Sunday 13 November 2011

Thoughts: ATELIER PUBLIC, GoMA


Having visited ATELIER PUBLIC on Saturday I realise one visit will never be enough to interpret the situation. Although the aspects that are easy to appreciate such as the study area at the back of the gallery, photographed above, and the decision to place unpainted plinths and shelves around the presentation space are helpful ways to frame the experience for the viewer: this felt like a place for ideas, with potential. 
The print-outs and wall vinyls highlight the questions being explored - what art is or can be and its value, authorship, social inclusion and encouraging children to be involved in art, the role of the curator, documentation... A multitude of questions, which are each valid, but they caused me some difficulty when combined with other curatorial decisions which on first impression don't quite fit with the outlined intentions of the exhibition. 
Firstly, to offer as art supplies multi-coloured tapes, papers, plastics, lollipop sticks and plasticine is something I struggled to understand. On the one hand, this may make the workshop space more accessible to children, but on the other hand it develops a very strong aesthetic, and scale, which makes it difficult for any maker/player/artist to express themselves freely. The exhibition space has a cartoon feel with people attaching faces, animals and seascapes to the wall, or writing slogans. These act as distinct pieces of work that don't act together.
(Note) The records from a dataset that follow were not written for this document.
{"formula": "Pt6Zn8Al", "sg": "R-3, rhombohedral", "case": "(0001) face, 10.3 Å slab", "xc": "LDA", "density of states within about 0.2 eV of the Fermi level [states/eV per atom]": 0.382}
{"formula": "Mg4In3Ga2", "sg": "C2/m, monoclinic", "case": "(110) face, 8.0 Å slab", "xc": "vdW-DF-C09", "remark": "doubtful: the cells may differ in a second way, such as a distortion that only some of them made, so their differences needn't come from the stated change", "density of states within about 0.2 eV of the Fermi level [states/eV per atom]": 0.357}
{"formula": "Ta4Ru", "sg": "I4/m, tetragonal", "case": "(100) face, 10.8 Å slab", "xc": "HSE06", "density of states within about 0.2 eV of the Fermi level [states/eV per atom]": 0.466}
{"formula": "CuAl5", "sg": "Pmmm", "case": "(110) surface, 4.5 Å film", "xc": "HSE06", "remark": "doubtful", "density of states within about 0.2 eV of the Fermi level [states/eV per atom]": 0.350}
{"formula": "SnSb3", "sg": "R-3m, rhombohedral", "xc": "r²SCAN-L", "density of states within about 0.2 eV of the Fermi level [states/eV per atom]": 0.296}
{"formula": "TaW4Mo4", "sg": "I4/mmm", "case": "(100) surface, 4.7 Å film", "xc": "HSE06", "density of states within about 0.2 eV of the Fermi level [states/eV per atom]": 1.320}
{"formula": "La2FeCoCGe2", "sg": "Cm, monoclinic", "case": "(010) face, 4.0 Å slab", "xc": "TM", "density of states within about 0.2 eV of the Fermi level [states/eV per atom]": 0.637, "spin polarisation near the Fermi level [%]": 9.84, "largest spin moment on one atom [μB]": 1.274}
{"formula": "perovskite CaNbO3", "case": "(001) face, 5.5 Å slab", "xc": "BLYP", "density of states within about 0.2 eV of the Fermi level [states/eV per atom]": 0.404}
{"formula": "CoNi3", "sg": "P4/mmm, tetragonal", "case": "(110) face, 6.9 Å slab", "xc": "optPBE-vdW", "density of states within about 0.2 eV of the Fermi level [states/eV per atom]": 1.437, "spin polarisation near the Fermi level [%]": -74.65, "largest spin moment on one atom [μB]": 1.844}
{"formula": "SrRhSn", "sg": "P4/nmm, tetragonal", "case": "(100) face, 6.7 Å slab", "xc": "r2SCAN", "density of states within about 0.2 eV of the Fermi level [states/eV per atom]": 0.553}
{"formula": "Rh3Ni", "sg": "Pm-3m, cubic", "case": "(111) face, 4.3 Å slab", "xc": "PBEsol", "remark": "doubtful", "density of states within about 0.2 eV of the Fermi level [states/eV per atom]": 1.795}
{"formula": "Zr3Sn", "sg": "Cmcm, orthorhombic", "xc": "HSE06", "density of states within about 0.2 eV of the Fermi level [states/eV per atom]": 0.563}
{"formula": "Zr2ZnIn", "sg": "P4/mmm, tetragonal", "case": "(110) face, 8.6 Å slab", "xc": "MS-PBEl", "density of states within about 0.2 eV of the Fermi level [states/eV per atom]": 0.977}
{"formula": "TiAgIn", "sg": "C2/m", "case": "(001) surface, 9.6 Å film", "xc": "BEEF-vdW", "remark": "doubtful: a label or description may not fit the structure that was computed", "density of states within about 0.2 eV of the Fermi level [states/eV per atom]": 0.702, "spin polarisation near the Fermi level [%]": 8.17, "largest spin moment on one atom [μB]": 1.143}
{"formula": "Pd4Si", "case": "(101)-oriented film, thickness of about 9 Å, with substitution of the outermost Pd by Ag", "xc": "PBEsol", "density of states within about 0.2 eV of the Fermi level [states/eV per atom]": 0.378}
{"formula": "Ba3IrO7", "sg": "P4/mbm, tetragonal", "case": "(100) face, 7.8 Å slab", "xc": "PBEsol", "density of states within about 0.2 eV of the Fermi level [states/eV per atom]": 0.596, "spin polarisation near the Fermi level [%]": 70.87, "largest spin moment on one atom [μB]": 0.361}
{"formula": "ZrCo2P2", "sg": "P-3m1, trigonal", "case": "(11-20) face, 3.6 Å slab", "xc": "HSE06", "density of states within about 0.2 eV of the Fermi level [states/eV per atom]": 0.480}
{"formula": "LaRhP", "sg": "P63/mmc, hexagonal", "case": "(11-20) face, 4.1 Å slab", "xc": "MS1", "density of states within about 0.2 eV of the Fermi level [states/eV per atom]": 1.264}
{"formula": "PdNi4", "case": "(110)-oriented film, ~8 Å thick ({210} of the parent cubic lattice), outermost Ni replaced by Pt", "xc": "HSE06", "density of states within about 0.2 eV of the Fermi level [states/eV per atom]": 0.266, "spin polarisation near the Fermi level [%]": -4.97, "largest spin moment on one atom [μB]": 1.369}
{"formula": "Cu8Sb", "sg": "I4/mmm, tetragonal", "xc": "MS1", "density of states within about 0.2 eV of the Fermi level [states/eV per atom]": 0.338}
{"formula": "ErHCl", "sg": "R-3m, rhombohedral", "case": "2D sheet, 1L", "xc": "rVV10+SOC", "density of states within about 0.2 eV of the Fermi level [states/eV per atom]": 2.473, "largest spin moment on one atom [μB]": 2.416, "largest orbital moment on one atom, in size [μB]": 2.000}
{"formula": "MoNi2Si2", "sg": "P4/mbm, tetragonal", "xc": "LDA", "density of states within about 0.2 eV of the Fermi level [states/eV per atom]": 0.157}
{"formula": "Nb2CuCS2", "sg": "P3m1", "case": "(11-20) surface, 6.6 Å film", "xc": "HSE06", "density of states within about 0.2 eV of the Fermi level [states/eV per atom]": 0.132}
{"formula": "BaZnIn3", "sg": "I4mm", "case": "(100) surface, 4.7 Å film", "xc": "r²SCAN+rVV10", "density of states within about 0.2 eV of the Fermi level [states/eV per atom]": 0.524}
{"formula": "tetragonal FeSi2", "case": "(001) face, 5.1 Å slab", "xc": "r2SCAN", "density of states within about 0.2 eV of the Fermi level [states/eV per atom]": 0.476}
{"formula": "Ti4Pt5Zn", "sg": "P4/mmm, tetragonal", "xc": "HSE06", "density of states within about 0.2 eV of the Fermi level [states/eV per atom]": 0.660}
{"formula": "La3Zn2", "sg": "I4/mmm", "case": "(101) surface, 11.0 Å film", "xc": "HSE06", "density of states within about 0.2 eV of the Fermi level [states/eV per atom]": 0.834}
{"formula": "Ta3W4Cr", "sg": "P4/mmm", "xc": "r2SCAN", "density of states within about 0.2 eV of the Fermi level [states/eV per atom]": 0.486}
{"formula": "MgY2Au", "case": "(110) film, about 8 Å thick, with Hg for the outermost Au", "xc": "r2SCAN", "density of states within about 0.2 eV of the Fermi level [states/eV per atom]": 1.021}
{"formula": "Hf2TaS4Se2", "sg": "C2/m, monoclinic", "case": "2D sheet, N = 4 layers", "xc": "r²SCAN+SOC", "density of states within about 0.2 eV of the Fermi level [states/eV per atom]": 0.335}
{"formula": "Mn2Ga2Sn", "sg": "P-3m1, trigonal", "xc": "optPBE-vdW", "density of states within about 0.2 eV of the Fermi level [states/eV per atom]": 0.618, "spin polarisation near the Fermi level [%]": -23.99, "largest spin moment on one atom [μB]": 2.348}
{"formula": "La4SbSe2S", "sg": "Imma", "case": "(110) surface, 15.2 Å film", "xc": "HISS", "remark": "doubtful", "density of states within about 0.2 eV of the Fermi level [states/eV per atom]": 0.380}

I think the materials are too limiting.
Secondly, there is a slight tension in the decision to invite artist contributors - if you are suggesting that children's play potentially creates art, and you are asking viewers to appreciate it/join in etc. then does it undermine the non-artist artists to invite these artist contributors? What is their value? What is their purpose/role? 
Perhaps as time goes on, and as the contributing artists appear, the space will take on different guises. Given further time to evolve, and to create a space to fully consider the outlined questions (rather than simply a workshop place to play) ATELIER PUBLIC may get somewhere very interesting. I hope it is given the freedom to do this.

ATELIER PUBLIC is open until Jan 15th 2012.